For instance, some investors panicked and sold their stocks in the midst of the 2008 financial crisis, even though they weren’t planning to retire for a long time. The stock market, of course, has since roared back, with the S&P 500 index tripling in value since March 2009. The hope of every investor is to buy low and sell high. Myopic loss aversion causes us to do the opposite.

What does this have to do with your smartphone? The main trigger of myopic loss aversion is frequent feedback. When people are frequently told how their investments are doing—say, if they are given a daily update on their long-term investments, by smartphone or any other digital device—they are more likely to make poor financial decisions and possibly sell at the wrong time. 

To understand why, consider what you’re likely to find if you monitor the S&P 500 index at different intervals. If you check every single day, there’s a roughly 47% chance that the market will have gone down, based on its past movements. But what happens if you check once a month? The numbers will start to look a little better, as the market will only have gone down 41% of the time. Years are better still, as the S&P generates a positive return seven years out of every 10. And if you check once a decade, then you’re only going to get bad news about 15% of the time.

Losing safely 

There’s solid evidence that experiencing short-term losses—noticing that your portfolio is losing money—leads to poor choices. 

In one lab experiment by professors Richard Thaler, Amos Tversky, Daniel Kahneman and Alan Schwartz, subjects were far more likely to invest in the safer option when feedback was given more frequently. Unfortunately, the safer investment also generated lower returns over the long haul. 
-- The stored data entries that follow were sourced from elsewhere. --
Calculated properties

HfTe5, two-dimensional crystal
functional: r²SCAN+rVV10
remark: doubtful: the k-points may have missed a band edge, or a crossing of bands
computed energy of the lowest unoccupied state relative to the highest occupied state: 0.077 eV

Cu3Pt (space group Pm-3m)
functional: LDA
density of states within about 0.2 eV of the Fermi energy: 0.420 states/eV per atom

orthorhombic Ti2LaKO6 (space group Amm2), N at the O position (site 3 of 3), 1 out of 18
functional: PBE
net spin magnetization integrated over the cell: 1 μ_B

orthorhombic TiZrSe3S (space group Amm2)
functional: PBE
remark: doubtful: it includes the strain energy of another functional's geometry
E_f: -1.11 eV/atom

monoclinic Al6P4SbAs (space group Cm)
functional: PBEsol
V/N: 22.1 A^3/atom

ZrC (space group Immm)
functional: PBE
density of states within about 0.4 eV of the Fermi energy: 0.161 states/eV per atom

monoclinic Tl2Ni2Fe2Te3S (space group C2)
functional: PET-OMat-S (machine-learned potential)
remark: not the ground state
bulk modulus: 33 GPa

TlYS2 (space group R-3m), (11-20) surface, 5.9 Å film
functional: HSE06@PBE
VBM depth below vacuum: 4.72 eV

hexagonal alpha-Al2S3, As at the S position (site 2 of 3), 1 out of 18
functional: HSE06@PBE
remark: doubtful
computed max. energy gap near E_F: 1.485 eV
measured: undoped Al2S3 (α, P61): band gap = 4.1 eV (300 K)

rhombohedral BeSiP2 (space group R3m), B at the Si position, dopant: B, 25%
functional: PBEsol
lattice parameter a: 3.517 Å
c-axis lattice parameter: 17.57 Å
average distance from the impurity site to the 4 nearest atoms: 2.046 Å
lattice volume change on a per-atom basis: -5.163 %

B2 LaMg (space group Pm-3m)
functional: r2SCAN
density of states within about 0.2 eV of the Fermi energy: 1.018 states/eV per atom
average v_F: 3.597 10⁵ m/s

AlTlS2 (space group P63/mmc), Mn substituting for Al, 1 in 8
functional: r2SCAN
lattice parameter a: 3.579 Å
c-axis lattice parameter: 14.98 Å
average distance from the impurity site to the 6 nearest atoms: 2.473 Å
lattice volume change on a per-atom basis: 0.279 %

geikielite (MgTiO3) (space group R-3)
functional: PBEsol
V/N: 10.2 A^3/atom
measured: volume = 10.25 Å³/atom (diffraction)

cubic MgCaGe (space group F-43m)
functional: r2SCAN
c44: 25.50 GPa
isotropic Poisson ratio (VRH): 0.214
v_L (polycrystal): 5.445 km/s
transverse elastic wave velocity in the polycrystal: 3.283 km/s
Debye temperature Θ_D from the average sound velocity: 366.1 K

cubic GeTe (space group Fm-3m)
functional: PBE
V/N: 27.1 A^3/atom
measured: volume = 27.16 Å³/atom (diffraction)

cubic RuCo3Si8 (space group Pm-3m)
functional: MACE-MPA-0 (machine-learned potential)
bulk modulus: 176 GPa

As the researchers said, in a report published in the Quarterly Journal of Economics in 1997, “Providing such investors with frequent feedback about their outcomes is likely to encourage their worst tendencies. …More is not always better. The subjects with the most data did the worst in terms of money earned.” 
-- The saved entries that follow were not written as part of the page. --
Calculated properties

crystal & symmetry & case & measured & method & result \\
\hline
V$_{2}$Nb$_{2}$Ti$_{3}$N$_{7}$ & R3m & +1.5% equibiaxial strain in (0001) & - & PBEsol & density of states within about 0.4 eV of the Fermi energy 0.587 states/eV per atom; mean in-plane stress (negative in compression) 7.018 GPa \\
ZrTa2Ti3Sn3 & Amm2 & - & - & r²SCAN+SOC & density of states within about 0.2 eV of the Fermi energy 0.529 states/eV per atom \\
Ni$_{7}$Ti & P$\bar{6}$m2 & - & - & r²SCAN+rVV10 & density of states within about 0.2 eV of the Fermi energy 1.328 states/eV per atom; DOS spin polarization near E$_{F}$ -70.52 %; max. atomic spin moment m$_{s}$ 0.668 μB \\
Ba2ZnS3 & Pnma & +1.6% biaxial strain in the (001) plane, other dimensions held & unstrained Ba2ZnS3 (Pnma): band gap 3.18 eV (powder, optical absorption spectrum) & HSE06 & calculated lowest direct band-gap energy E$_{dir}$ 2.953 eV; hole conductivity effective mass (directional harmonic mean) 0.780 m_0; strain energy 4.211 meV atom⁻¹; mean in-plane stress (negative in compression) 1.530 GPa \\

This brings me to the digital world. Given the profusion of connected devices, I think most people will end up looking at their investment portfolio far more frequently in the 21st century than they ever have before. Over time, this abundance of feedback might make us more vulnerable to myopic loss aversion, since the more often you check the S&P 500, the more likely it is to have gone down. In other words, our investment horizon might shrink to reflect the frequency of feedback. 

To be sure, I’m not making predictions about the future of the stock market: I have no idea what’s going to happen. But I do wonder if we might soon reach a point where investors who get a high frequency of feedback aren’t even willing to hold bonds, since bonds sometimes go down. They might insist on cash instead.

Seeing the big picture

While there is no cure for myopic loss aversion, there are some sensible steps we can take to reduce its impact. The first is to curate our digital world, ensuring that we aren’t inundated with feedback we don’t need. We should hide the stock app on our smartphones and avoid market updates on our smartwatches. 

And when we do look at our portfolio, it’s important that we find ways to think about the bigger picture. Perhaps our 401(k) statement should highlight our projected income in retirement, and not the percentage gain or loss over the past year. 

By helping people focus on the most meaningful variables of their financial lives, we can not only spare them unneeded worry, but also help them avoid costly investing mistakes.